Would you return the lines between the one holding "38 Å³ per atom" and the one holding "As measured, TiZnO3", inclusive, and only those, exactly as they stand in the listing below?

Task inputs ▸
[Start of section]

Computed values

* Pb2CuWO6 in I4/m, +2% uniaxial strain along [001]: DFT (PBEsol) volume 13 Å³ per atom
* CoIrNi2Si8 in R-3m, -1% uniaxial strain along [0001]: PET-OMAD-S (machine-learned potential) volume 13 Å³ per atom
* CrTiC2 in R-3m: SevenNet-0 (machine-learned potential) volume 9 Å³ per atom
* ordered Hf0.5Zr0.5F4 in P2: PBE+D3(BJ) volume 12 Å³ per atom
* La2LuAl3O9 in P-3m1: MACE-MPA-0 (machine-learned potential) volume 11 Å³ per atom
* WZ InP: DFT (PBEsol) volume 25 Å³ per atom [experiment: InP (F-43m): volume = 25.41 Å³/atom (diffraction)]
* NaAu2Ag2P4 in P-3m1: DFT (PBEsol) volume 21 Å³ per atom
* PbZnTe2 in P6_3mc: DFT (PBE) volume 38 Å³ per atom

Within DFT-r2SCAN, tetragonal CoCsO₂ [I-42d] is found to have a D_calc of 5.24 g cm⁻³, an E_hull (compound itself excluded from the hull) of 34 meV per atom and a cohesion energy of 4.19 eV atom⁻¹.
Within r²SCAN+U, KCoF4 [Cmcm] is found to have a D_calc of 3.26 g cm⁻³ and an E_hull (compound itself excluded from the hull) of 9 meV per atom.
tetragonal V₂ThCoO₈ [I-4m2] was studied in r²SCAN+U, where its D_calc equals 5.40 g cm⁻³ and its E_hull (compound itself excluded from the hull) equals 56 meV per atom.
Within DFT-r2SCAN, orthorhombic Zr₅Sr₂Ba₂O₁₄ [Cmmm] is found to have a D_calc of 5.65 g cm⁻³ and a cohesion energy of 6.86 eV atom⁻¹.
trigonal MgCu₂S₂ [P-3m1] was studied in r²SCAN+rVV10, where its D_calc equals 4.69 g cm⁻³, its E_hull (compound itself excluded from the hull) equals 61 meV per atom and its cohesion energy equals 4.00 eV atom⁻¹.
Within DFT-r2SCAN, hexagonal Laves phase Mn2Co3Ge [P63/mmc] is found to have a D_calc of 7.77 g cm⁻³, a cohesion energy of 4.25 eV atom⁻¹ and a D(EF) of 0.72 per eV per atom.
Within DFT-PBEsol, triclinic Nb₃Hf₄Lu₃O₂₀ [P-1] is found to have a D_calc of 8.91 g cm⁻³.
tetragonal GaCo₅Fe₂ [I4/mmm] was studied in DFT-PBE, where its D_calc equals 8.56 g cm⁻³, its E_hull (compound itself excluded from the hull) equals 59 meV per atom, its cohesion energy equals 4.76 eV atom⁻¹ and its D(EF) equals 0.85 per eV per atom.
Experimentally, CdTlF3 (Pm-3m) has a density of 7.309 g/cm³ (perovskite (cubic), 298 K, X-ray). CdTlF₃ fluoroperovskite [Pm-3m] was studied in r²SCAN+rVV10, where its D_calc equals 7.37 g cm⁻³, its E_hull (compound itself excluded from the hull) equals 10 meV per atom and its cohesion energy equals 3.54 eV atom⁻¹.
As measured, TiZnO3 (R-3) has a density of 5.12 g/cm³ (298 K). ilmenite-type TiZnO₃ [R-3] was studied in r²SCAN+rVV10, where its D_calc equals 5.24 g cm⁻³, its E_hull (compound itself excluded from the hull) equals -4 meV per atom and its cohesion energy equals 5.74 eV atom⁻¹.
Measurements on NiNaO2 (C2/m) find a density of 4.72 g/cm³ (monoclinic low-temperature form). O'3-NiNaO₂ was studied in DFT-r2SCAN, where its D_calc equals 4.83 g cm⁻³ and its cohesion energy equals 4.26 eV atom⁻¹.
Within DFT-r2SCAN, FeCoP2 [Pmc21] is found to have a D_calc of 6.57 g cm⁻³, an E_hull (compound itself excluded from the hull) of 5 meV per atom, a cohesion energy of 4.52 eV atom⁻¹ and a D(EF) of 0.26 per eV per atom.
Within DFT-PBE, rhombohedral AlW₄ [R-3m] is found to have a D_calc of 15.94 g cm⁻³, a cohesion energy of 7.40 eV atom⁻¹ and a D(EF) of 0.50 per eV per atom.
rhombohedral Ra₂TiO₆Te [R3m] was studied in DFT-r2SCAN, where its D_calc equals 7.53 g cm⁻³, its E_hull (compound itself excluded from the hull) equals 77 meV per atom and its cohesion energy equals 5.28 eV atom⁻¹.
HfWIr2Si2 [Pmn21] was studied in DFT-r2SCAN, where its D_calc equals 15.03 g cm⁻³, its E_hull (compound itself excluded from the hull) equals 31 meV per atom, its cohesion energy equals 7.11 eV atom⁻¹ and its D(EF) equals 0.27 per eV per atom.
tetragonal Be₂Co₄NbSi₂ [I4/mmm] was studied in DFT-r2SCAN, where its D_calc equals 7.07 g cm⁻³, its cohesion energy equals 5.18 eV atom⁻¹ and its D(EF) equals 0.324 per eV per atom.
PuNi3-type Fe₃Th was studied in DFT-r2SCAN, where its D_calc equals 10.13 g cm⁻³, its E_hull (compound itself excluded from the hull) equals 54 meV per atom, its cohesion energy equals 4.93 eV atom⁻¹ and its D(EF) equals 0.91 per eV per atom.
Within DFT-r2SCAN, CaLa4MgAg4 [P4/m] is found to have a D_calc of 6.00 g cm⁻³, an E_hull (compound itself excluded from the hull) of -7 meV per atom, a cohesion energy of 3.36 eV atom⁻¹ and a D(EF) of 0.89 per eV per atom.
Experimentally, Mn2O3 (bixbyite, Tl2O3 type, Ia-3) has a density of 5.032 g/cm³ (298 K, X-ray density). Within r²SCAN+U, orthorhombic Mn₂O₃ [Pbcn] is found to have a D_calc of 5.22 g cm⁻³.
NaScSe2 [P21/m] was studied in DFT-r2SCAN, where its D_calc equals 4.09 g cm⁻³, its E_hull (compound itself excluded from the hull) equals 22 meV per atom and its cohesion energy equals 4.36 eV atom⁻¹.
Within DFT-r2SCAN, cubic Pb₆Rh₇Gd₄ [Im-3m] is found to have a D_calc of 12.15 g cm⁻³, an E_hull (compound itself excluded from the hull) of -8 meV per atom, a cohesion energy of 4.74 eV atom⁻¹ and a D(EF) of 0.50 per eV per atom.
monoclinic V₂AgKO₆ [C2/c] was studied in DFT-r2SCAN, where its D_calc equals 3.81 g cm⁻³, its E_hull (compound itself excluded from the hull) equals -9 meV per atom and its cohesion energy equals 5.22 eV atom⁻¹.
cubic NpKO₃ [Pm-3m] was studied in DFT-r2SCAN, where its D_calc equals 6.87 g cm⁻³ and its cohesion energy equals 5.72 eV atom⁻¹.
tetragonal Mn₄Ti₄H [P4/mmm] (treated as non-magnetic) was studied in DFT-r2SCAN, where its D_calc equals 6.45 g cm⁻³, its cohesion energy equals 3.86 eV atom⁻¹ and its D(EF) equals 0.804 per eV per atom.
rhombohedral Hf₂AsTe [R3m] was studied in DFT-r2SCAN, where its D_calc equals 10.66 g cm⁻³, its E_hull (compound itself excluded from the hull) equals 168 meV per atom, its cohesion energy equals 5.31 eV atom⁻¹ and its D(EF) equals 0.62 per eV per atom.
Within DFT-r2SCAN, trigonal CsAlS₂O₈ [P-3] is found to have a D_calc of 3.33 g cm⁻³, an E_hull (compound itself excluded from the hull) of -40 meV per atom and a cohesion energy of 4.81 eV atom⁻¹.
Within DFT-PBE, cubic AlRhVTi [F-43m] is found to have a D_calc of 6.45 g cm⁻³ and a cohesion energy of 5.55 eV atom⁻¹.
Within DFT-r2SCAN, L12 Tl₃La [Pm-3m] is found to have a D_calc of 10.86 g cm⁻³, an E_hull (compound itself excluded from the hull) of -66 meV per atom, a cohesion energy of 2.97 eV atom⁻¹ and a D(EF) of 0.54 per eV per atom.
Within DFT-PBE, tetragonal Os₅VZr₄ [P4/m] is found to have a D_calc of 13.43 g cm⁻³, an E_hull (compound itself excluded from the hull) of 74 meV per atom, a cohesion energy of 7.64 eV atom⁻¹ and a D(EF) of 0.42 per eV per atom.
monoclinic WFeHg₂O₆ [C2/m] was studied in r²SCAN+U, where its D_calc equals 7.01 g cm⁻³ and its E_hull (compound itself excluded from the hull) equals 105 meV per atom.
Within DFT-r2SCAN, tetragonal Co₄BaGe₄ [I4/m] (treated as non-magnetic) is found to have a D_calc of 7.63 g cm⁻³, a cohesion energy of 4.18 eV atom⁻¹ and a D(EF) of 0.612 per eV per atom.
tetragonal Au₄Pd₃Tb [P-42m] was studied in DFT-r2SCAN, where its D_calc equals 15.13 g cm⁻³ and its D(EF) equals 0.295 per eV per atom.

[End of section]

Final answer ▸
* PbZnTe2 in P6_3mc: DFT (PBE) volume 38 Å³ per atom

Within DFT-r2SCAN, tetragonal CoCsO₂ [I-42d] is found to have a D_calc of 5.24 g cm⁻³, an E_hull (compound itself excluded from the hull) of 34 meV per atom and a cohesion energy of 4.19 eV atom⁻¹.
Within r²SCAN+U, KCoF4 [Cmcm] is found to have a D_calc of 3.26 g cm⁻³ and an E_hull (compound itself excluded from the hull) of 9 meV per atom.
tetragonal V₂ThCoO₈ [I-4m2] was studied in r²SCAN+U, where its D_calc equals 5.40 g cm⁻³ and its E_hull (compound itself excluded from the hull) equals 56 meV per atom.
Within DFT-r2SCAN, orthorhombic Zr₅Sr₂Ba₂O₁₄ [Cmmm] is found to have a D_calc of 5.65 g cm⁻³ and a cohesion energy of 6.86 eV atom⁻¹.
trigonal MgCu₂S₂ [P-3m1] was studied in r²SCAN+rVV10, where its D_calc equals 4.69 g cm⁻³, its E_hull (compound itself excluded from the hull) equals 61 meV per atom and its cohesion energy equals 4.00 eV atom⁻¹.
Within DFT-r2SCAN, hexagonal Laves phase Mn2Co3Ge [P63/mmc] is found to have a D_calc of 7.77 g cm⁻³, a cohesion energy of 4.25 eV atom⁻¹ and a D(EF) of 0.72 per eV per atom.
Within DFT-PBEsol, triclinic Nb₃Hf₄Lu₃O₂₀ [P-1] is found to have a D_calc of 8.91 g cm⁻³.
tetragonal GaCo₅Fe₂ [I4/mmm] was studied in DFT-PBE, where its D_calc equals 8.56 g cm⁻³, its E_hull (compound itself excluded from the hull) equals 59 meV per atom, its cohesion energy equals 4.76 eV atom⁻¹ and its D(EF) equals 0.85 per eV per atom.
Experimentally, CdTlF3 (Pm-3m) has a density of 7.309 g/cm³ (perovskite (cubic), 298 K, X-ray). CdTlF₃ fluoroperovskite [Pm-3m] was studied in r²SCAN+rVV10, where its D_calc equals 7.37 g cm⁻³, its E_hull (compound itself excluded from the hull) equals 10 meV per atom and its cohesion energy equals 3.54 eV atom⁻¹.
As measured, TiZnO3 (R-3) has a density of 5.12 g/cm³ (298 K). ilmenite-type TiZnO₃ [R-3] was studied in r²SCAN+rVV10, where its D_calc equals 5.24 g cm⁻³, its E_hull (compound itself excluded from the hull) equals -4 meV per atom and its cohesion energy equals 5.74 eV atom⁻¹.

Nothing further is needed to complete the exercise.